To put yourself in the world before Grimm’s fairy tales existed, imagine a world before television and movies. Actually, go even further back, to before widespread literacy. A world where the only stories you’d ever hear were those that were literally told out loud to you by people who lived nearby. It would be kind of like if the whole Marvel Cinematic Universe were told to you, from memory, by some guy down the street.
Without a mass media, stories became very local. Even stories that did cross borders as people migrated and moved would be made local, because the details could be subtly changed, either on purpose or due to a failure in memory. It wasn’t until someone decided to write down these stories that they would be cemented.
Every time something is written down, it changes in some way. It goes from being a flexible tale to an “official” one. Of course, that’s kind of the point. By writing these stories down, a specific time and place can be preserved. It was this idea that drove two of the most important story collectors in history: Jacob and Wilhelm Grimm.
Who Were The Brothers Grimm?
Jacob and Wilhelm Grimm were born in 1785 and 1786, respectively, in Hanau, a large town in Germany. For the first years of their lives, they were cared for and reasonably well off thanks to their father, who worked as a lawyer in a neighboring town. But in 1796, the Grimms’ father died, followed by their mother 12 years later, leaving the family in dire straits.
As they struggled to make a living after school, the Brothers Grimm first considered following in their father’s footsteps and entering the legal profession (you can imagine an alternate history in which they started a law firm called “Grimm & Grimm”). Yet by the end of the 1800s, these legal dreams were abandoned, and both Grimms were working as librarians in a royal private library.
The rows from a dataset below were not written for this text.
Relaxed structures: NbWO4

Biaxial strain was applied to NbWO4 in the (001) plane. Positive strain is tensile. The atoms and the rest of the lattice relaxed, so that the only stress is the imposed one.

NbWO4 (I-4m2), unstable to distortion according to a learned potential, relaxed in r2SCAN (VASP):
{"group": "I-4m2", "cell": {"a": 3.986, "c": 8.518}, "sites": [["Nb", "2a", 0, 0, 0], ["O", "4e", 0, 0, 0.2522], ["O", "4f", 0, 0.5, 0.0017], ["W", "2c", 0, 0.5, 0.25]]}

NbWO4 (I-4m2), +0.8% biaxial strain in the (001) plane, relaxed in r2SCAN (VASP):
{"group": "I-4m2", "cell": {"a": 4.018, "c": 8.502}, "sites": [["Nb", "2a", 0, 0, 0], ["O", "4e", 0, 0, 0.2521], ["O", "4f", 0, 0.5, 0.002], ["W", "2c", 0, 0.5, 0.25]]}

NbWO4 (I-4m2), +0.8% biaxial strain in the (001) plane, relaxed in PBE (VASP):
{"group": "I-4m2", "cell": {"a": 4.042, "c": 8.571}, "sites": [["Nb", "2a", 0, 0, 0], ["O", "4e", 0, 0, 0.2511], ["O", "4f", 0, 0.5, 0.0029], ["W", "2c", 0, 0.5, 0.25]]}

NbWO4 (I-4m2), +1.6% biaxial strain in the (001) plane, relaxed in r2SCAN (VASP):
{"group": "I-4m2", "cell": {"a": 4.05, "c": 8.485}, "sites": [["Nb", "2a", 0, 0, 0], ["O", "4e", 0, 0, 0.2518], ["O", "4f", 0, 0.5, 0.0022], ["W", "2c", 0, 0.5, 0.25]]}

NbWO4 (I-4m2), +1.6% biaxial strain in the (001) plane, relaxed in PBE (VASP):
{"group": "I-4m2", "cell": {"a": 4.074, "c": 8.555}, "sites": [["Nb", "2a", 0, 0, 0], ["O", "4e", 0, 0, 0.2508], ["O", "4f", 0, 0.5, 0.0031], ["W", "2c", 0, 0.5, 0.25]]}

NbWO4 (I-4m2), +2.4% biaxial strain in the (001) plane, relaxed in r2SCAN (VASP):
{"group": "I-4m2", "cell": {"a": 4.082, "c": 8.469}, "sites": [["Nb", "2a", 0, 0, 0], ["O", "4e", 0, 0, 0.2515], ["O", "4f", 0, 0.5, 0.0024], ["W", "2c", 0, 0.5, 0.25]]}

NbWO4 (I-4m2), +2.4% biaxial strain in the (001) plane, relaxed in PBE (VASP):
{"group": "I-4m2", "cell": {"a": 4.106, "c": 8.538}, "sites": [["Nb", "2a", 0, 0, 0], ["O", "4e", 0, 0, 0.2505], ["O", "4f", 0, 0.5, 0.0033], ["W", "2c", 0, 0.5, 0.25]]}

NbWO4 (I-4m2), +2.4% biaxial strain in the (001) plane, other dimensions held, relaxed in r2SCAN (VASP):
{"group": "I-4m2", "cell": {"a": 4.082, "c": 8.519}, "sites": [["Nb", "2a", 0, 0, 0], ["O", "4e", 0, 0, 0.2505], ["O", "4f", 0, 0.5, 0.0033], ["W", "2c", 0, 0.5, 0.25]]}

NbWO4 (I-4m2), +2.4% biaxial strain in the (001) plane, other dimensions held, relaxed in PBE (VASP):
{"group": "I-4m2", "cell": {"a": 4.106, "c": 8.587}, "sites": [["Nb", "2a", 0, 0, 0], ["O", "4e", 0, 0, 0.2497], ["O", "4f", 0, 0.5, 0.0042], ["W", "2c", 0, 0.5, 0.25]]}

It was this that sent them down the path of literary research and preservation.
Starting with their friends Clemens Brentano and Achim von Arnim, the Brothers Grimm set to work collecting and recording folk lyrics, folktales and other examples of oral storytelling that had been passed down from generation to generation. The Brothers Grimm recorded these stories to set down an idea of what it means to be German, and to reconstruct the history of German language.
The Brothers Grimm then spent much of their lives recording folktales, which were published starting in 1812 as Grimm’s Fairy Tales. Almost two centuries later, they’re still some of the most influential stories in the world. Of course, they’ve been even further imprinted on modern culture by Disney and in other retellings.
Grimm’s Fairy Tales And The German Language
The Brothers Grimm were not the first people to ever record fairy tales — they weren’t even the first to record German fairy tales — but their legacy remains because of the way they went about it. Their work is credited as the first rigorous collection of folktales, and it kicked off an entire field of research called folkloristics.
What really set apart the Grimms, however, was that they recorded the vernacular speech of the storytellers they encountered. Their goal was to record the stories exactly as they were told, to preserve the original intent. This meant the stories were archives not just of the tales but of the German dialects spoken in various areas.
Jacob Grimm, in particular, was a huge contributor to language studies, and he essentially kicked off the study of historical linguistics (the study of the development of languages). He’s the namesake of Grimm’s law, which is a set of rules that explains how German pronunciation shifted from its proto-Indo-European roots to the language spoken in the 1800s.
By comparing words that are similar across languages — “father,” for example, which is Vater in German, padre in Spanish and so on — Jacob Grimm could see how these words derived from the same root. Grimm is not the only person who was working on language at the time, but he was a central player in launching these new fields of study.
These linguistic forays may seem completely random for a person whose main claim to fame is collecting fairy tales, but the link between story and language is strong. The fairy tales themselves provide useful information for linguists who want to look at German from the time (though there is controversy over the Brothers Grimm seeming to change the stories in Grimm’s Fairy Tales to make them appear more German). Even so, their work forms an invaluable collection of writing to better understand Germany’s past and present.
A World Of Folktales
While Grimm’s Fairy Tales are by far the most famous collection, Germany is not the only country with a strong connection to its oral storytelling. Greece is still synonymous with The Odyssey, which began in the oral tradition. Same with Beowulf, which is possibly the most important text in Old English. Even the United States, which is relatively young, is tied to tall tales of Paul Bunyan and the Western Frontier. Anthologists around the world have gathered these stories to give insight into national psyches and the stories our ancestors told.